Prognosis: First-round exit. Australia breezed through the Asian qualifiers without breaking a sweat, but they will find the going much tougher in South Africa, where the calibre of their first-round opponents is much higher. Piling up wins against Qatar, Uzbekistan and Bahrain is one thing - earning victories against the likes of Germany and Serbia is quite another. Without a quality striker to bang in the goals, a third-place finish in Group D would be a big accomplishment for the Aussies.
ROAD TO SOUTH AFRICA
- Current FIFA ranking: #20
- Qualification route: In the third round of the Asian qualifiers, Australia won Group 1 ahead of Qatar (both teams were tied on 10 points). In the final round, Australia won Group 1 (20 points) ahead of Japan (15 points)
- Key to qualification: In a word, defence. Australia gave up just one goal in the final qualifying round, thanks in large part to the outstanding form of goalkeeper Mark Schwarzer and a sturdy back line anchored by Everton centre back Lucas Neill.
- Crucial result: A 0-0 tie with Qatar (June 6, 2009 in Doha) allowed Australia to officially clinch a World Cup berth with two games remaining in the final round of the Asian qualifiers.
- Qualifying record: 14 games played, 9 wins, 3 draws, 2 losses
- Goals for: 19
- Goals against: 4
- Top goal-scorer in qualifying: Bret Emerton and Tim Cahill (4)
Qualifying results: (home team listed first)
- Feb. 6, 2008 - Australia 3, Qatar 0
- March 26, 2008 - China 0, Australia 0
- June 1, 2008 - Australia 1, Iraq 0
- June 7, 2008 - Iraq 1, Australia 0
- June 14, 2008 - Qatar 1, Australia 3
- June 22, 2008 - Australia 0, China 1
- Sept. 10, 2008 - Uzbekistan 0, Australia 1
- Oct. 15, 2008 - Australia 4, Qatar 0
- Nov. 19, 2008 - Bahrain 0, Australia 1
- Feb. 11, 2009 - Japan 0, Australia 0
- April 1, 2009 - Australia 2, Uzbekistan 0
- June 6, 2009 - Qatar 0, Australia 0
- June 10, 2009 - Australia 2, Bahrain 0
- June 17, 2009 - Australia 2, Japan 1
- Number of World Cup appearances: 2
- All-time record: 7 games played, 1 win, 2 draws, 4 losses
- Goals for: 5
- Goals against: 11
- Biggest victory: 3-1 vs. Japan in 2006
- Biggest defeat: 3-0 vs. West Germany in 1974
- Top scorer: Tim Cahill (2 goals)
- Most appearances: Several players (4 matches)

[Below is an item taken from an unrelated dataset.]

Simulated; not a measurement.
{"formula": "Ba3LaPt2O9", "space_group": "C2/c", "property": "surface energy and work function", "of": {"face": "(0 0 1)", "termination": "half a plane of BaO, with O at 0.24 Å beneath it as cut"}, "method": {"name": "r²SCAN on a slab", "program": "dft", "known_error": "In our r²SCAN tests on four faces of Fe and Ni, work functions were 0.25 to 1.0 eV too low, and Fe's mean surface energy matched measurement; other magnets' are untested."}, "notes": ["The slab was started in the crystal's magnetic order, and no other was tried at the face.", "The surface stress is rough: in our test on one face of a metal, it went from 0.8 to 1.9 N/m with the mesh and the thickness.", "The cut leaves half of one plane on each side, and a face that ends in a whole plane can have very different values.", "The slab is bare and stoichiometric. A learned potential (PET-OMat) chose its cut and starting positions, from which r²SCAN relaxed it, with its middle held. A reconstruction may have been missed, and no other thickness was tried.", "The values leave out spin–orbit coupling.", "The remaining notes are on the crystal's structure and ground state.", "Without a U, r²SCAN can turn an insulating oxide or halide with moments into a metal.", "r²SCAN can give a metal moments that are too large, or that the real one lacks, and can choose the wrong order."], "caution": "Some of these results are doubtful; see the notes after them.", "structure": {"cell": {"a": 5.999, "b": 10.293, "c": 15.336, "beta": 93.41}, "sites": [["Ba", "4e", 0, 0.0101, 0.25], ["Ba", "8f", 0.0137, 0.3343, 0.5957], ["La", "4a", 0, 0, 0], ["Pt", "8f", 0.0266, 0.3357, 0.1618], ["O", "4e", 0, 0.4858, 0.25], ["O", "8f", 0.0496, 0.177, 0.0919], ["O", "8f", 0.1802, 0.4091, 0.4299], ["O", "8f", 0.2183, 0.2634, 0.2656], ["O", "8f", 0.2176, 0.0895, 0.8948]], "relaxed_in": "r²SCAN", "starting_structure": "a guess, made by putting other elements into another crystal's structure, and relaxing or resizing it with learned potentials", "slab": {"atoms": 60, "thickness_A": 15.3, "surface_cell": {"a": 6.0, "b": 10.29, "gamma": 90.0}}}, "values": {"surface_energy_J_per_m2": 1.21, "work_function_eV": 4.35, "tensile_surface_stress_averaged_over_directions_N_per_m": -1.4, "outer_atoms_move_out_from_slab_middle_A": {"Ba": 0.12, "O": 0.19}}, "ground_state": {"method": "r²SCAN", "program": "dft", "energy_above_hull_meV_per_atom": 1, "magnetic_order": "ferromagnetic", "kind_of_order_is_decided_in_this_method": false}, "notes_on_the_results": {"notes": ["Relaxing moves O atoms by up to 1.1 Å, so the values are of a face that has rearranged, and may no longer end as it was cut.", "The cut breaks 16.2 Ba–O (2.71 to 3.07 Å) and 9.7 Pt–O (2.05 to 2.07 Å) bonds per nm², besides 6.5 Ba–O (3.39 Å) contacts, for the two new faces together.", "Another cut of this face gives 1.29 J/m², as the mean of its two sides.", "Another cut of this face, which the learned potential puts about as low or lower, wasn't calculated to the end or failed a check.", "The remaining notes are on the crystal's structure and ground state.", "The magnetic order is undecided, since a rougher run with opposed spins, which are slight within the atomic spheres, ended near or below parallel spins and wasn't followed up.", "The ground state's Fermi level lies about 0.2 eV below a gap of about 2.5 eV, with 2 holes between them for every 30 atoms.", "Spin–orbit coupling takes the ground state's largest spin moment from 0.17 to 0.11 μB."]}, "run_times": {"this_property": ["The learned potential PET-OMat, first guess at the structure, which DFT may not use (30 atoms): 13 s on 4 vCPUs (AMD EPYC).", "The learned potential PET-OMat, screening and relaxations of candidate slabs, 6 runs: from 11 s (at most 96 atoms) to 11 min (at most 96 atoms, 12 faces) on 16 vCPUs, summing to 20 min.", "r²SCAN relaxation in a fixed cell, 6 runs (spin-polarised, cell with vacuum): from 6.1 min (60 atoms, 28 k-points, 7 steps) to 10 min (120 atoms, 12 k-points, 7 steps) on 16 vCPUs (Intel Xeon), summing to 48 min.", "r²SCAN single point, 10 runs (spin-polarised): from 3.7 min (60 atoms, 300 k-points) to 19 min (60 atoms, 40 k-points, cell with vacuum) on 16 vCPUs, summing to 90 min.", "r²SCAN single point with band energies (120 atoms, 24 k-points, bands at 12 k-points, spin-polarised, cell with vacuum): 15 min on 16 vCPUs (Intel Xeon).", "Together these used 46 vCPU-hours.", "These runs were for 6 cuts of its faces together."]}}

- Hosted the World Cup: Never
World Cup track record
- 1930 to 1962 - Did not enter
- 1966 - Did not qualify
- 1970 - Did not qualify
- 1974 - First Round
- 1978 to 2002 - Did not qualify
- 2006 - Second Round
- FIFA member since: 1963
- Team nickname: Socceroos
- All-time caps leader: Alex Tobin (87)
- All-time leading scorer: Damian Mori (29)
- Oceania Nations Cup champions: 1980, 1996, 2000, 2004
- Johnny Warren: Warren was a key figure in the Australian team that qualified for the 1974 World Cup in West Germany. A midfielder who played 62 times for his country, Warren is known as the face of Australian soccer thanks to his successful career as a television broadcaster.
- Damian Mori: A speedy, goal-poaching forward who is Australia's all-time leading scorer with 29 goals in 45 games from 1992-2002. Mori played his entire pro career in Australia, except for a single season with Borussia Monchengladbach in the German Bundesliga in 1997. Voted Australian player of the year in 1996 and 2003.